Oxygen at the Orange Tree Theatre

A hundred years ago, groups of women started off from eight distant points around the country to march to London and promote their demand for Votes for Women.

This was the Great Suffrage Pilgrimage, organised by the National Union of Women Suffrage Societies (NUWSS). The Times reported 50,000 attending the final rally in Hyde Park, probably an under-estimate, and many more will have joined to pilgrimage to walk part of the way as routes passed through their district—though they met opposition on their journey too.

This production marks that event and follows the women from the South-Western, West of England and the Surrey, Sussex and Hampshire Federations who were assigned the route from Land’s End to London. Like the original 15 women who set off from the end of Cornwall at noon on 19 June 1913, the company left Land’s End a century later and have performed this play, in whole or part, at 31 of the locations where their predecessors halted.

Oxygen—the title comes from a Suffrage song—follows the incidents of their journey, with their speech-making calling for an end to child poverty, people trafficking and sweated labour as well as for votes for women as part of universal suffrage—including an incident when they were stoned by locals and their baggage cart pushed in a river, but it is not just hectoring public meetings but a personal picture of individual situations.

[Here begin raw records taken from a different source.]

Simulation summary

bare non-crystalline InGaZnO4, surface Ga atom (bonded to 3 O, and to C of the adsorbate; 1.9 Å below the adsorbate-free surface's top heavy atom) beside intact adsorbed hexafluorobutadiene, θ = 0.86 nm⁻² | HSE06 ΔSCF on r²SCAN+rVV10 geometries (remark: its lab check passed, but had no case like this; one small patch, and a learned potential made the glass; a bond of the surface opens) | XPS chemical shift of Ga 2p3/2 from the substrate component -0.18 eV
{"compound": "Hf2YCaN4", "space_group": "Imma", "method": "r2SCAN", "energy width ΔE of the transparent range above the lowest plasmon resonance [eV]": 0.92, "bandwidth of hyperbolic dispersion [eV]": 0.00, "C*": 30, "L* value": 33, "CIE a*": 1, "b*": -30}
{"compound": "Zr12Mg3N16", "space_group": "R-3m", "method": "r2SCAN", "energy width ΔE of the transparent range above the lowest plasmon resonance [eV]": 0.13, "bandwidth of hyperbolic dispersion [eV]": 0.00, "C*": 5, "L* value": 40, "CIE a*": -1, "b*": -5}
{"compound": "NbNa4O4", "space_group": "P2/c", "method": "r2SCAN", "energy width ΔE of the transparent range above the lowest plasmon resonance [eV]": 2.95, "bandwidth of hyperbolic dispersion [eV]": 1.40, "C*": 10, "L* value": 27, "CIE a*": 7, "b*": -7}
{"compound": "Li4MgZr15N20", "space_group": "Pm", "method": "r2SCAN", "energy width ΔE of the transparent range above the lowest plasmon resonance [eV]": 0.41, "bandwidth of hyperbolic dispersion [eV]": 0.00, "C*": 20, "L* value": 45, "CIE a*": 0.00, "b*": -20}
{"compound": "BaNi4F12", "space_group": "Im-3", "method": "r2SCAN", "energy width ΔE of the transparent range above the lowest plasmon resonance [eV]": 4.70, "bandwidth of hyperbolic dispersion [eV]": 0.00, "C*": 31, "L* value": 14, "CIE a*": 30, "b*": -9}
{"compound": "WK12O6", "space_group": "P-3", "method": "r2SCAN", "energy width ΔE of the transparent range above the lowest plasmon resonance [eV]": 2.06, "bandwidth of hyperbolic dispersion [eV]": 0.18, "C*": 99, "L* value": 75, "CIE a*": 20, "b*": 97}
{"compound": "Bi5Ba2K3O15", "space_group": "R-3m", "method": "r2SCAN+rVV10", "energy width ΔE of the transparent range above the lowest plasmon resonance [eV]": 0.30, "bandwidth of hyperbolic dispersion [eV]": 0.00, "C*": 4, "L* value": 38, "CIE a*": -3, "b*": -4}
{"compound": "BaSr2BiF4", "space_group": "P4mm", "method": "r2SCAN", "energy width ΔE of the transparent range above the lowest plasmon resonance [eV]": 1.38, "bandwidth of hyperbolic dispersion [eV]": 1.81, "C*": 54, "L* value": 54, "CIE a*": 39, "b*": 37}
{"compound": "spinel LiTi2O4", "space_group": "Fd-3m", "method": "r2SCAN", "energy width ΔE of the transparent range above the lowest plasmon resonance [eV]": 2.61, "bandwidth of hyperbolic dispersion [eV]": 0.00, "C*": 16, "L* value": 31, "CIE a*": -6, "b*": -15}
{"compound": "NbIn2S2", "space_group": "P63/mmc", "method": "r2SCAN", "energy width ΔE of the transparent range above the lowest plasmon resonance [eV]": 0.00, "bandwidth of hyperbolic dispersion [eV]": 0.54, "C*": 10, "L* value": 78, "CIE a*": 7, "b*": 7}
{"compound": "Ti8O5N3F8", "space_group": "P4/mmm", "method": "r2SCAN", "energy width ΔE of the transparent range above the lowest plasmon resonance [eV]": 0.00, "bandwidth of hyperbolic dispersion [eV]": 0.37, "C*": 16, "L* value": 41, "CIE a*": 14, "b*": -7}
{"compound": "WNbS4", "space_group": "P-6m2", "method": "r2SCAN", "energy width ΔE of the transparent range above the lowest plasmon resonance [eV]": 0.12, "bandwidth of hyperbolic dispersion [eV]": 0.28, "C*": 8, "L* value": 63, "CIE a*": 2, "b*": -8}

The NUWSS was made up of non-militants, that was their policy, and while one sister decides to join the pilgrimage, for another that’s not enough. She follows Mrs Pankhurst’s Women’s Social and Political Union, which supports direct action, and, through the play, the actions of the NUWSS with their red white and green sashes run in parallel with incidents involving the militant sister and her colleagues with their purple, white and green so the argument for both forms of action is presented.

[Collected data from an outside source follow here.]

{"compound": "PdZrAs₂", "space_group": "P4/nmm", "method": "PET-OMAD-S (machine-learned potential)", "average volume per atom [A^3/atom]": 17.2}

Computed values

Within DFT (PBEsol), PbSi8C in #160 (remark: doubtful) is found to have a DOS near E_F (about ±0.2 eV) of 0.230 states/eV per atom. Y2NiAl4Si2 (yttrium nickel aluminum silicide) in #139 was studied in PBEsol+DMFT, where its largest long-lived d-shell local moment in the paramagnetic state equals 0.000 Bohr magnetons, its highest instantaneous on-site magnetic moment of the d electrons equals 0.948 Bohr magnetons and its mass enhancement factor equals 1.012.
Computed values

Q: What does optB88-vdW//PBE0-D3(BJ) give for the gas-phase reaction CH3CH(CH3)NCHCHO → CH3CHCH2 + NHCHCHO (remark: not checked against measurements)?
A: The reaction enthalpy at 298 K is 95.3 kJ/mol.

Q: What does r2SCAN-D4//ωB97X-D3(BJ) give for the gas-phase oxidative addition Ir(EtCp) + CH4 → IrH(EtCp)(CH3) (remark: the same calculation in ωB97M-V missed its lab check on transition metals' reaction enthalpies; strong spin-orbit coupling is left out)?
A: The reaction enthalpy at 298 K is -218.7 kJ/mol.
According to DFT-PBEsol, Sc2FeCo3 (R-3m) (remark: without LO-TO splitting) has a highest Γ-point phonon frequency of 341 1/cm.
According to r2SCAN0, SbGaO2Se (P4mm) has an onset energy of strong light absorption (abs. coeff. 10/μm) of 3.855 eV, a reflectance R at λ = 589 nm of 20.80 %, an optical constant n at 589 nm of 2.677, an optical extinction coefficient at a wavelength of 589 nm of 0.000, an optical constant n at 193 nm of 2.583 and an optical extinction coefficient at a wavelength of 193 nm of 1.772.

Calculated properties

crystal	symmetry	functional	remark	highest Γ-point phonon frequency of the simulation cell [cm-1]
Fe2RuB3	R32	HISS	doubtful: the result may have an error that comes from the set-up or the analysis	756.9
K2InGaTe4	I-4	SevenNet-0 (machine-learned potential)	-	183.0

Simulation summary

## alpha-PbO, [001] axis strained uniaxially by +1.5%
rev-vdW-DF2 results
volume per atom: 20.7 Å³ per atom
measured: unstrained PbO (P4/nmm): volume = 19.63 Å³/atom (78 K, diffraction)

## tetragonal MgGa2GeN4 [#121]
PET-OMAD-S (machine-learned potential) results
volume per atom: 11.6 Å³ per atom

## BC8 Si, under 6 GPa pressure
SG4 results
volume per atom: 16.7 Å³ per atom
measured: Si (Ia-3) at ambient pressure: volume = 18.26 Å³/atom (diffraction)

## orthorhombic BaSnO2 [#59]
SevenNet-0 (machine-learned potential) results
volume per atom: 25.8 Å³ per atom

## TaTiV2N4 [Pmm2]
optPBE-vdW results
volume per atom: 9.7 Å³ per atom

## LaNi4Ga [Cmmm]
DFT-LDA results
volume per atom: 13.8 Å³ per atom

## orthorhombic TaAl2 [#65]
DFT (PBEsol) results
volume per atom: 15.8 Å³ per atom

## tetragonal WPt3 [#123]
DFT (PBEsol) results
volume per atom: 15.1 Å³ per atom

## rhombohedral Sr2AuAl [#160]
r2SCAN+rVV10 results
volume per atom: 35.3 Å³ per atom

## rhombohedral Ga7PAs5Sb [#160]
DFT (PBEsol) results
volume per atom: 23.1 Å³ per atom

## tetragonal SrPd2P2 [#139]
SevenNet-0 (machine-learned potential) results
volume per atom: 18.0 Å³ per atom
measured: volume = 17.48 Å³/atom (diffraction)

## monoclinic K2Tl3InBr6 [#5]
PET-OMAD-S (machine-learned potential) results
volume per atom: 35.1 Å³ per atom

## hexagonal Mg3CuGa3Ge2 [#189]
r2SCAN+SOC results
volume per atom: 17.3 Å³ per atom

## tetragonal CoGa2Se4 [#121], under biaxial strain of -1.5% in the (001) plane
r2SCAN+rVV10 results
volume per atom: 22.9 Å³ per atom

## LaTi2CoIr [Cmcm]
DFT (PBEsol) results
volume per atom: 18.3 Å³ per atom

## monoclinic Sn2Se3 [#12]
rVV10 results
volume per atom: 27.2 Å³ per atom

First-principles data

crystal  symmetry  functional  result
C8H21Cl2NOPdS2  P-1, No. 2  r2SCAN+rVV10  splitting of the top two valence bands 0.00 eV
La3InAl  Cmcm, No. 63  r²SCAN  mean atomic volume 31.4 Å^3/atom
Calculated properties

Crystal; Symmetry; System; Functional; Workfunction [eV]
(110) Mg5PtRh4 surface; P4/mmm; 8.7 Å thick film; GGA-PBEsol; 4.30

A century later, we may have universal suffrage but how many of the women’s other aims have actually been achieved? The call for action still has an urgency today, but here what could be a chronicle of political polemic is made personal and moving by the commitment and sincerity of the five actors: Rebecca Hulbert, Michelle Ridings, Rachel Rose Reid, Stevie Thompson and Carolyn Tomkinson, whether dealing with forced feeding and the “Cat and Mouse Act” or the problems of unwanted pregnancy at a time when the law saw women’s bodies as male property.

I do not know what form the staging has taken at other venues, but at the Orange Tree the in-the-round format certainly helped to make the audience become one with this band of women instead of feeling preached at and the songs which punctuate the play lift the spirits.

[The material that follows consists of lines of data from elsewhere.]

{"formula": "tin diselenide (SnSe₂)", "sg": "I4̄2d", "case": "(110) slab, t_film = 17.8 Å", "xc": "DFT (PBE)", "conduction band minimum below the vacuum level [eV]": 5.00, "observed": "SnSe2 (P-3m1): electron affinity = 5.18 eV (n-type)"}
{"formula": "InAl₂P₃", "sg": "I4̄m2", "case": "(100) slab, t_film = 7.9 Å", "xc": "HSE06@PBE", "IP [eV]": 5.95}
{"formula": "HfZr2N3", "sg": "I4/mmm", "xc": "DFT (PBE)", "density of states N(E) averaged over approximately EF ± 0.2 eV [states/eV per atom]": 0.309}
{"formula": "BaSrHfZrO₆", "sg": "I4̄", "case": "(100) slab, t_film = 8.8 Å", "xc": "DFT (PBE)", "conduction band minimum below the vacuum level [eV]": 2.20}
{"formula": "PtCuAl₃", "sg": "P3m1", "xc": "PET-MAD-S 1.6 (machine-learned potential)", "G_VRH [GPa]": 80.71, "Hill-averaged Young's modulus [GPa]": 199.3, "single-crystal elastic constant C11 [GPa]": 227.6, "single-crystal elastic constant C12 [GPa]": 71.82, "single-crystal elastic constant C13 [GPa]": 55.95, "single-crystal elastic constant C33 [GPa]": 309.0}
{"formula": "Nb2AsP", "sg": "Pc", "case": "(010) surface, 4.8 Å film", "xc": "DFT (PBEsol)", "work function Φ [eV]": 4.76}
{"formula": "bismuthinite (Bi2S3)", "sg": "Pnma", "case": "sheet, 1 layer", "xc": "DFT (LDA)", "average electron effective mass [mₑ]": 0.28}
{"formula": "TaMoN₂", "sg": "P3̄m1", "xc": "DFT (PBEsol)", "minimum optical phonon frequency ω_min at the Γ point (imaginary modes negative) [1/cm]": 172.4}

Re2S3Se in P-1
functional: derived from r2SCAN and from the RPA on formation and cohesion (on r2SCAN's orbitals)
heat released on formation per unit volume in the random phase approximation: 4.55 kJ/cm³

Although the play is very explicit on the different attitudes towards violent action of the suffragists of NUWWS and the suffragettes of WSPU, it doesn’t make clear just how much more radical the pacific organisation was in asking for universal suffrage. In 1913, not all men had the vote; the 1832 Reform Act had granted the franchise only to men with certain property qualifications. Those qualifications were modified later in the century but still existed and perhaps only one third of British men had the right to vote in parliamentary elections.

The WSPU’s demand was for a similar limited suffrage only. As one critic put it not “Votes for Women!” but “Votes for Ladies!” In Britain It was not until 1918, when women over 28 with property got the vote along WSPU lines, that all men over 21 got the vote and women had to wait another decade before they got an equal extension of the franchise that the NUWSS campaigners in Oxygen demand.

Next Sunday, 26 July, this modern pilgrimage will culminate in Hyde Park with a picnic on the exact centenary.